**TASK REQUIREMENTS**
According to the email thread on the drm/amd/pm patch, what was Evan busy with when he missed the earlier message?

[[ EXCERPTED TEXT, beginning ]]

RE: [PATCH] drm/amd/pm: Send message when resp status is 0xFC

"Quan, Evan" <Evan.Quan@xxxxxxx> · Tue, 8 Mar 2022 06:56:59 +0000

[Public]

Sorry for missing this. Busy with new asic bringup.
Let's adopt this for now and we can revise it later if we do see some corner case.
Reviewed-by: Evan Quan <evan.quan@xxxxxxx>

Thanks,
Evan
> -----Original Message-----
> From: Lazar, Lijo <Lijo.Lazar@xxxxxxx>
> Sent: Tuesday, March 8, 2022 1:58 PM
> To: Quan, Evan <Evan.Quan@xxxxxxx>; amd-gfx@xxxxxxxxxxxxxxxxxxxxx
> Cc: Zhang, Hawking <Hawking.Zhang@xxxxxxx>; Deucher, Alexander
> <Alexander.Deucher@xxxxxxx>; Wang, Yang(Kevin)
> <KevinYang.Wang@xxxxxxx>
> Subject: RE: [PATCH] drm/amd/pm: Send message when resp status is 0xFC
> 
> [Public]
> 
> Hi Evan,
> 
> Any comments on this?
> 
> Thanks,
> Lijo
> 
> -----Original Message-----
> From: Lazar, Lijo
> Sent: Friday, February 25, 2022 7:30 PM
> To: Quan, Evan <Evan.Quan@xxxxxxx>; amd-gfx@xxxxxxxxxxxxxxxxxxxxx
> Cc: Zhang, Hawking <Hawking.Zhang@xxxxxxx>; Deucher, Alexander
> <Alexander.Deucher@xxxxxxx>; Wang, Yang(Kevin)

[[ EXCERPTED TEXT, end ]]
[[ AVAILABLE DATA, beginning ]]

amorphous In-Ga-Zn oxide (In:Ga:Zn = 2:1:1), O atom (bonded to 1 Ga and 2 Zn; 3.65 Å from the defect) at interstitial H (charge -1; as H on metal; nearest metals Zn at 1.6 Å, Zn at 1.7 Å, In at 2.6 Å, Ga at 2.9 Å and Zn at 3.2 Å) by HSE06 on r2SCAN geometries (remark: such values missed their lab check; a learned potential made the glass; usually not the lowest form at this charge; includes a lasting rearrangement of the glass) => quadrupole coupling C_Q of ¹⁷O 4.93 MHz
In-Ga-Zn oxide (amorphous, 3:1:1 metal atomic ratio), O atom (bonded to 3 In and 1 Ga; 3.32 Å from the defect) at an O vacancy (charge +2; the missing O was bonded to 3 In; nearest metals In at 2.6 Å, In at 2.6 Å, In at 2.7 Å, In at 3.1 Å and In at 3.5 Å) by HSE06 on r2SCAN geometries (remark: such values missed their lab check; a learned potential made the glass) => quadrupole coupling C_Q of ¹⁷O -1.86 MHz
In-Ga-Zn oxide (amorphous, 1:1:4 metal atomic ratio), O atom (bonded to 1 Ga and 2 Zn at 1.79 to 1.94 Å), undefected host, quenched structure no. 1 by r²SCAN (remark: such values missed their lab check; a learned potential made the glass) => quadrupole coupling C_Q of ¹⁷O 5.26 MHz, field-gradient asymmetry η 0.56
low-density amorphous structure of InGaZnO4 at 5.24 grams per cubic centimetre, O atom (bonded to 2 In, 1 Ga and 1 Zn; 3.03 Å from the defect) at interstitial H (charge +1; as a hydroxyl; nearest metals Ga at 2.3 Å, Zn at 2.6 Å, Zn at 2.8 Å, Ga at 3.3 Å and In at 3.5 Å) by HSE06 on r2SCAN geometries (remark: such values missed their lab check; a learned potential made the glass; the sign means little, as η is near 1) => quadrupole coupling C_Q of ¹⁷O 1.80 MHz
In-Ga-Zn oxide (amorphous, 4:2:3 metal atomic ratio), O atom (bonded to 2 In and 2 Zn at 1.93 to 2.47 Å), undefected host, quenched structure no. 6 by HSE06 on r2SCAN geometries (remark: such values missed their lab check; a learned potential made the glass) => quadrupole coupling C_Q of ¹⁷O 4.37 MHz
amorphous In-Ga-O with In:Ga = 1:1, O atom (bonded to 3 In and 1 Ga; to 2 In and 1 Ga without the defect; 3.31 Å from the defect) at an O vacancy (charge 0; the missing O was bonded to 2 In and 1 Ga; nearest metals Ga at 1.5 Å, In at 1.7 Å, In at 2.7 Å, Ga at 3.1 Å and Ga at 3.2 Å) by LAK on r2SCAN geometries (remark: such values missed their lab check; a learned potential made the glass) => quadrupole coupling C_Q of ¹⁷O 3.95 MHz
Ga2O3 with an amorphous structure, O atom (bonded to 4 Ga at 1.86 to 2.23 Å), undefected host, quenched structure no. 1 by LAK on r2SCAN geometries (remark: such values missed their lab check; a learned potential made the glass) => quadrupole coupling C_Q of ¹⁷O 4.60 MHz
In2O3 with an amorphous structure, O atom (bonded to 4 In at 2.16 to 2.25 Å), undefected host, quenched structure no. 3 by LAK on r2SCAN geometries (remark: such values missed their lab check; a learned potential made the glass) => quadrupole coupling C_Q of ¹⁷O -2.40 MHz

## Pt₃Ni₅ (C2/m, #12)
r2SCAN results
lattice constant a: 11.16 Å
lattice constant b: 2.658 Å
lattice constant c: 8.760 Å

## wurtzite magnesium telluride, magnesium-site molybdenum (Mo_Mg), 1 in 24
r2SCAN results
lattice constant a: 4.593 Å
lattice constant c: 7.400 Å
mean distance from the doped site to its 4 nearest neighbours: 2.811 Å
change in volume per atom: -0.027 %

## Zr4AlN2 (Cmcm), P substituting for N, 12.5% P
r2SCAN results
lattice constant a: 3.417 Å
lattice constant b: 11.33 Å
lattice constant c: 11.86 Å
mean distance from the doped site to its 6 nearest neighbours: 2.498 Å
change in volume per atom: 3.457 %

## Mo₂FeB₂ (molybdenum iron boride) (P4/mbm, #127)
PBEsol results
lattice constant a: 5.703 Å
lattice constant c: 3.137 Å
experiment: a = 5.782, c = 3.148 Å (Si2U3 type)

## Hf3ZrS2Se6 (P3m1)
r²SCAN+D3(BJ) results
lattice constant a: 3.734 Å
lattice constant c: 24.46 Å

## Mn3Ga (P21/m), Ge substituting for Ga, 1 in 8
PBEsol results
remark: doubtful
lattice constant a: 5.040 Å
lattice constant b: 4.146 Å
lattice constant c: 5.231 Å
mean distance from the doped site to its 12 nearest neighbours: 2.557 Å
change in volume per atom: 0.021 %

## RbBrCl₂ (R3̄m, #166), bromine-site tellurium (Te_Br), 1 in 12
r2SCAN results
lattice constant a: 6.052 Å
lattice constant c: 11.71 Å
mean distance from the doped site to its 2 nearest neighbours: 2.565 Å
change in volume per atom: 0.733 %

## orthorhombic gadolinium nickelate
PBEsol results
lattice constant a: 5.453 Å
lattice constant b: 7.410 Å
lattice constant c: 5.202 Å
density: 8.340 g/cm³
mean distance to the nearest neighbour: 1.996 Å
shortest distance between two atoms: 1.912 Å
experiment: a = 5.49, b = 7.512, c = 5.26 Å (powder, 303 K, synchrotron X-ray diffraction, on the paper's own axes)

## ZrTi₂N (Cmmm, #65)
r2SCAN results
lattice constant a: 4.663 Å
lattice constant b: 8.490 Å
lattice constant c: 3.058 Å

## ScPd₂Cu (Fmmm, #69)
r2SCAN results
lattice constant a: 5.754 Å
lattice constant b: 5.755 Å
lattice constant c: 7.361 Å
density: 8.757 g/cm³
mean distance to the nearest neighbour: 2.743 Å
mean distance from Sc to its 12 nearest neighbours: 2.788 Å

## SrUSe₂O₈ (P1̄, #2)
PBEsol results
lattice constant a: 5.697 Å
lattice constant b: 6.775 Å
lattice constant c: 11.27 Å
experiment: a = 5.672, b = 6.763, c = 11.262 Å (single crystal, 193 K, single-crystal X-ray diffraction, on the paper's own axes)

## CaRuRhC₂ (I4̄m2, #119), ruthenium-site manganese (Mn_Ru), 1 in 5
r2SCAN results
lattice constant a: 3.712 Å
lattice constant c: 10.08 Å
mean distance from the doped site to its 4 nearest neighbours: 1.919 Å
change in volume per atom: -1.075 %

## B-divanadium pentoxide (C2/c, #15), vanadium-site cobalt (Co_V), 1 in 8
HSE06 results
lattice constant a: 11.74 Å
lattice constant b: 4.676 Å
lattice constant c: 5.334 Å
mean distance from the doped site to its 3 nearest neighbours: 1.796 Å
change in volume per atom: -0.867 %

## Rh₄SiP (R3̄m, #166), phosphorus-site antimony (Sb_P), 1 in 4
r2SCAN results
lattice constant a: 3.970 Å
lattice constant c: 19.34 Å
mean distance from the doped site to its 8 nearest neighbours: 2.542 Å
change in volume per atom: 3.625 %

## ordered HgS₀.₁₂₅Te₀.₈₇₅ (Fmm2, #42)
r2SCAN results
lattice constant a: 9.192 Å
lattice constant b: 18.38 Å
lattice constant c: 12.94 Å

## SrSi2-type barium silicide, silicon-site nitrogen (N_Si), 6.25% N
r2SCAN results
lattice constant a: 6.667 Å
mean distance from the doped site to its 3 nearest neighbours: 1.978 Å
change in volume per atom: -3.220 %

[[ AVAILABLE DATA, end ]]

**OUTPUT BELOW**
New asic bringup.